Crude oil prices jumped above $84 a barrel late yesterday after production platforms in the Gulf of Mexico were shut down ahead of a threatened tropical storm.

Nymex October West Texas Intermediate hit a record $84.10 a barrel, up $2.17, but settled at $83.32, up $1.39 on the day. The October contract expired at the end of trading. The most active November WTI contract was up $1.05 at $80.75.

ICE November Brent closed 62 cents higher at $79.09 after peaking at an all-time high of $79.23.

Oil companies such as BP and Shell closed about 360,000 barrels a day of production or 27 per cent of the total in the Gulf of Mexico.

Agricultural commodities rose as Russia confirmed plans to curtail cereal exports and China said that it would encourage grain imports to cool down domestic food inflation. Wheat prices climbed after Russia said that it planned to levy an export tariff of 10 per cent on foreign wheat sales if prices continued to rise.

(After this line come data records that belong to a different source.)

Simulation summary

With HSE06 hybrid DFT, we obtain for the (100) facet of Cu$_5$GaAl$_2$ [I4/mmm] (film thickness 8.4 Å) a calculated band gap E$_g$ of 0.0 eV.
Calculations on the (11-20) facet of BaIrPdO$_6$ [P312] (film thickness 7.8 Å) with r2SCAN meta-GGA yield a calculated band gap E$_g$ of 0.0 eV.
With DFT (PBEsol), we obtain for Pt₆IrFe [I4/mmm] a calculated band gap E$_g$ of 0.0 eV.
Calculations on the (100) facet of KNOF$_2$ [Pnma] (film thickness 6.9 Å) with r2SCAN meta-GGA yield a calculated band gap E$_g$ of 3.8 eV.
Calculations on the (11-20) facet of RaCd$_2$P$_2$ [P-3m1] (film thickness 11.0 Å) with HSE06 hybrid DFT yield a calculated band gap E$_g$ of 1.1 eV.
With HSE06 hybrid DFT, we obtain for In$_4$GaP$_3$Sb$_2$ [Imm2] a calculated band gap E$_g$ of 0.4 eV.
Calculations on RbKMgH$_4$ [I4mm] with HSE06 hybrid DFT yield a calculated band gap E$_g$ of 4.4 eV.
Calculations on the (11-20) surface of BaCuSi [P-6m2] (12.3 Å film) with HSE06 hybrid DFT yield a calculated band gap E$_g$ of 0.0 eV.
With DFT (PBEsol), we obtain for a (001) film of AuIn (roughly 13 Å in thickness, outermost In sites occupied by Pd) a calculated band gap E$_g$ of 0.0 eV.
Calculations on the (001) surface of ZrTa5Mo6 [Immm] (13.6 Å film) with HSE03 yield a calculated band gap E$_g$ of 0.0 eV.
With DFT-LDA, we obtain for a sheet of PbSnSSe [Pm] (2 ML) (remark: doubtful: the gap is so narrow that the bands may be crossed or inverted) a calculated band gap E$_g$ of 0.1 eV.
With HSE06 hybrid DFT, we obtain for MgCd$_4$S$_3$TeSe [Pm] a calculated band gap E$_g$ of 1.3 eV.
With HSE06 hybrid DFT, we obtain for a (0001) film of Ni2Sn3 (about 11 Å thick, with Pd for the outermost Ni) a calculated band gap E$_g$ of 0.0 eV.
Calculations on a (001) film of V4Pd5 (about 7 Å thick) with r2SCAN meta-GGA yield a calculated band gap E$_g$ of 0.0 eV.
Calculations on a sheet of HfSeTe [C2/m] (3 ML) with r2SCAN meta-GGA yield a calculated band gap E$_g$ of 0.2 eV.
Calculations on K2ThAu2Te4 [C2/m] with DFT (PBEsol) yield a calculated band gap E$_g$ of 0.7 eV.
Calculations on ordered Hf$_{0.75}$Zr$_{1.25}$O [Imm2] with HSE06 hybrid DFT yield a calculated band gap E$_g$ of 0.0 eV.
With HSE06 hybrid DFT, we obtain for the (110) surface of W3Mo2Ni [Amm2] (7.8 Å film) a calculated band gap E$_g$ of 0.0 eV.
Calculations on the (010) surface of NiV2Se4 [C2/m] (8.3 Å film) with SG4 yield a calculated band gap E$_g$ of 0.0 eV.
Calculations on the (110) facet of CaPd$_2$Sb [Pnma] (film thickness 7.8 Å) with r2SCAN meta-GGA yield a calculated band gap E$_g$ of 0.0 eV.
With HSE12, we obtain for Ag$_2$Zn$_8$Ga [C2/m] a calculated band gap E$_g$ of 0.0 eV.
Calculations on the (10-11) facet of RaAs$_2$O$_6$ [P-31m] (film thickness 3.5 Å) with DFT (PBEsol) yield a calculated band gap E$_g$ of 3.6 eV.
With SG4, we obtain for CaMgGa$_2$ [Fm-3m] a calculated band gap E$_g$ of 0.0 eV.
Calculations on a sheet of SnSSe [P6$_3$mc] (2 ML) with DFT-LDA yield a calculated band gap E$_g$ of 0.6 eV. In experiments on SnSSe (alloy, P-3m1), the band gap is 1.59 eV (nanostructure, diffuse reflectance).
With HSE06 hybrid DFT, we obtain for LaTiO$_3$ [C2/m] (remark: doubtful) a calculated band gap E$_g$ of 0.3 eV. Experimentally, LaTiO3 (orthorhombic perovskite, Pnma) has a band gap of 0.2 eV (Mott gap).
With HSE06 hybrid DFT, we obtain for the (010) facet of YAsSe [Pnma] (film thickness 9.6 Å) a calculated band gap E$_g$ of 0.0 eV.
Calculations on Mn$_2$Rh$_3$Sb [P-3m1] with HSE06 hybrid DFT yield a calculated band gap E$_g$ of 0.0 eV.
With HSE12s, we obtain for the (010) surface of Au4Sn2Bi3 [C2/m] (8.4 Å film) a calculated band gap E$_g$ of 0.0 eV.
Calculations on Bi2Se2Te [R3m] with HSE06+D3 yield a calculated band gap E$_g$ of 0.8 eV. When Bi2Se2Te (alloy, R-3m) is measured, the band gap is 0.25 eV (ARPES at 10-80 K).
Calculations on the (001) facet of perovskite InCrO$_3$ (film thickness 5.2 Å) with r2SCAN+rVV10 (remark: not the ground state) yield a calculated band gap E$_g$ of 0.6 eV.
With LDA (VWN), we obtain for AgHgSCl [Pmma] a calculated band gap E$_g$ of 1.2 eV.
With HSE06 hybrid DFT, we obtain for the (11-20) surface of W3MoC4 [P-6m2] (5.8 Å film) a calculated band gap E$_g$ of 0.0 eV.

German Gref, Russian economics minister, said that details of the move would be announced next week. He added “there will be an intervention if prices exceed a certain range. In this case, there will be an export tariff of 10 per cent”.

At the Chicago Board of Trade, December wheat rose 13 cents to $8.58 a bushel. CBOT wheat last week reached a record high of $9.11¼ a bushel. In Paris, Euronext Liffe January milling wheat rose €3 to $255 a tonne.

Cereals traders said the Russian measure would reduce Moscow cereals sales. It is unclear if a 10 per cent tariff will be enough to curtail exports significantly. Russia is the world’s fifth-largest wheat producer and exporter, according to Deutsche Bank.

Any reduction in Russian supplies would increase demand for US wheat. US wheat exports are already 114 per cent above the 2006-07 marketing year’s level, according to data from the US Department of Agriculture.

Moscow is trying to keep its domestic market well supplied to put a lid on food inflation ahead of legislative elections in December, traders said.

CBOT December corn rose 15 cent to $3.73¼ a bushel, the highest price since late June. China said it would encourage imports of corn as rising food prices pushed inflation in August to an 11-year high of 6.5 per cent.

“A proper amount of imports will be encouraged to meet domestic demand,” said the Chinese National Development and Reform Commission, the country’s main planning body, in guidelines for the corn industry.

The CBOT December soyabean contract surged to a three-year high of $9.96¾ a bushel after reports that China would cut import tariffs from 3 per cent to 1 per cent to attract more supplies and cool food prices. It later traded 20 cents higher to $9.91 a bushel.

Rising agriculture commodities prices come on top of record freight costs.

The Baltic Dry Index, a gauge of shipping costs for dry bulk commodities such as grain, iron ore and coal, hit an all-time high of 8,619 points, up 2.25 per cent on the day. The index has set records since July on strong demand from emerging countries, port congestion in Australia and Brazil, and longer trade routes.

Base metals were mixed after strong gains on Thursday. In late trading on the London Metal Exchange, copper, the industrial metals’ bellwether, rose 0.1 per cent to $7,890 a tonne while aluminium lost 1.7 per cent to $2,443 a tonne.